**Problem description:** Report each line below that carries the word "hybrid".
>>>>>
Calculated properties

Q: What does r²SCAN+D3(BJ) give for BiSe2Cl4 (P-1)?
A: The formation energy is -0.77 eV/atom.

Q: What does PBEsol+DMFT give for a (101) surface slab of iron cobalt nitride (Fe<sub>6</sub>Co<sub>2</sub>N) (about 8 Å thick (on the ordered crystal's own axes))?
A: The calculated band gap is 0.00 eV.

Q: What does r²SCAN+rVV10 give for a 2D form of Bi<sub>3</sub>SbGa<sub>2</sub>Te<sub>9</sub> (Cm, no. 8) (1 layer) (remark: doubtful)?
A: The electron affinity is 4.63 eV.

Task: estimate the DFT-PBEsol result for the (1 0 0) surface of terbium copper antimonide (TbCuSb<sub>2</sub>) (P4/nmm, no. 129) (4.3 Å film).
Answer: mean distance to the nearest neighbour 2.741 Å, distance between the film's outermost nuclei 3.307 Å and shortest distance between two atoms 2.576 Å

Task: estimate the DFT (r2SCAN) result for Zr on the Sc site (site 2 of 2) in scandium indium gallium nitride (ScInGaN<sub>3</sub>) (P3m1, no. 156) (1 in 6).
Answer: substitution energy 1.05 eV

Task: estimate the HISS result for a neutral S vacancy defect in tavorite-type LiFeSO<sub>4</sub>F (32-atom cell) (remark: doubtful).
Answer: calculated widest gap near the Fermi level 3.246 eV and calculated gap between filled and empty levels 3.246 eV

Q: What does r²SCAN+SOC give for the (100) surface of K2LaReN4 (I-4) (6.1 Å film)?
A: The ionization energy is 2.75 eV.

Task: estimate the LAK result for a neutral H interstitial in Pt5AgSi (P4/mmm) (28-atom cell, from the pure elements) (remark: doubtful: it includes the strain energy of another functional's geometry).
Answer: formation energy 0.40 eV

Q: What does DFT-PBEsol give for the (1 1 0) surface of Ni (nickel) (Fm-3m, no. 225) (7.3 Å film)?
A: The work function is 4.58 eV.
Measurements on it find a work function of 5.04 eV (fcc, single crystal, (110) face, photoemission).

Q: What does MACE-MPA-0 (machine-learned potential) give for CaMoO<sub>4</sub> (calcium molybdenum oxide) (P2/c, no. 13)?
A: The volume is 13.5 Å³/atom.
As measured, CaMoO4 (I41/a) has a volume of 12.99 Å³/atom (298 K, diffraction).

Q: What does hybrid DFT (HSE06) give for the (11-20) surface of NiAs-type titanium(II) selenide (8.4 Å film) (remark: doubtful: it includes the strain energy of another functional's geometry)?
A: The surface energy is 0.96 J/m2.

Q: What does DFT (LDA) give for Zn substituting for Al in Zr3In2Al (P4/mmm) (1 in 4)?
A: The density of states within about 0.4 eV of the Fermi level is 0.710 states/eV per atom.

Task: estimate the PET-OMat-S (machine-learned potential) result for CoTi2Si2 (P4/mbm).
Answer: volume 13.8 Å³/atom

Task: estimate the DFT (LDA) result for neutral B in an interstitial position in Zr<sub>6</sub>N<sub>2</sub>O (Pnnm, no. 58) (36-atom cell).
Answer: density of states within about 0.4 eV of the Fermi level 0.642 states/eV per atom

Task: estimate the hybrid DFT (HSE06) result for a (11-20) surface slab of LiBr (lithium bromide) (about 8 Å thick, with Cl for the outermost Br).
Answer: ionization energy 8.04 eV

Q: What does hybrid DFT (HSE06) give for the (100) surface of SrTiO3 (P21/m) (10.8 Å film)?
A: The calculated smallest direct gap is 5.049 eV.
In the lab, bulk SrTiO3 (cubic perovskite, Pm-3m) shows a smallest direct gap of 3.77 eV (single crystal, 300 K, spectroscopic ellipsometry).

Task: estimate the MACE-MPA-0+D3(BJ) (machine-learned potential) result for rubidium silver chloride (RbAg<sub>2</sub>Cl<sub>3</sub>) (Immm, no. 71).
Answer: lowest optical phonon at the zone centre (negative if imaginary) 22.50 cm⁻¹

Task: estimate the DFT (r2SCAN) result for a neutral Se vacancy (next to 6 Sn) in SrSn2Se3 (P-3m1) (24-atom cell, from the pure elements).
Answer: formation energy 2.18 eV

Q: What does DFT (r2SCAN) give for a neutral Se vacancy defect (site 2 of 4) in CdHg<sub>4</sub>SSe<sub>4</sub> (Imm2, no. 44) (30-atom cell)?
A: The mean outward shift of the defect site's first shell of neighbours is -0.283 Å and the largest shift of a host atom is 1.055 Å.

Q: What does DFT (LDA) give for the (1 0 0) surface of plutonium copper silicide (PuCu<sub>2</sub>Si<sub>2</sub>) (I4/mmm, no. 139) (3.9 Å film) (remark: not the ground state)?
A: The density of states within about 0.2 eV of the Fermi level is 2.213 states/eV per atom, the spin polarisation near the Fermi level is 80.06 % and the largest spin moment on one atom is 4.972 μB.

Task: estimate the DFT-PBEsol result for the (100) surface of AgInS2 (Pmn21) (10.3 Å film).
Answer: electron affinity 4.76 eV

Task: estimate the LDA+SOC result for InSiTe<sub>3</sub> (P-31m, no. 162).
Answer: calculated gap between filled and empty levels 0.190 eV

Q: What does DFT-PBEsol give for Sc4TiMnNi6 (P-3m1)?
A: The energy of mixing from Sc2MnNi3 and Sc2TiNi3 in the P63/mmc structure is 6.148 meV/atom.

Q: What does hybrid DFT (HSE06) give for a neutral Se antisite on the Sn site (site 2 of 2) in cadmium tin selenide (CdSn<sub>3</sub>Se<sub>4</sub>) (R-3m, no. 166) (32-atom cell)?
A: The calculated widest gap near the Fermi level is 0.248 eV and the calculated gap between filled and empty levels is 0.248 eV.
<<<<<
**Your response:**
Q: What does hybrid DFT (HSE06) give for the (11-20) surface of NiAs-type titanium(II) selenide (8.4 Å film) (remark: doubtful: it includes the strain energy of another functional's geometry)?
Task: estimate the hybrid DFT (HSE06) result for a (11-20) surface slab of LiBr (lithium bromide) (about 8 Å thick, with Cl for the outermost Br).
Q: What does hybrid DFT (HSE06) give for the (100) surface of SrTiO3 (P21/m) (10.8 Å film)?
Q: What does hybrid DFT (HSE06) give for a neutral Se antisite on the Sn site (site 2 of 2) in cadmium tin selenide (CdSn<sub>3</sub>Se<sub>4</sub>) (R-3m, no. 166) (32-atom cell)?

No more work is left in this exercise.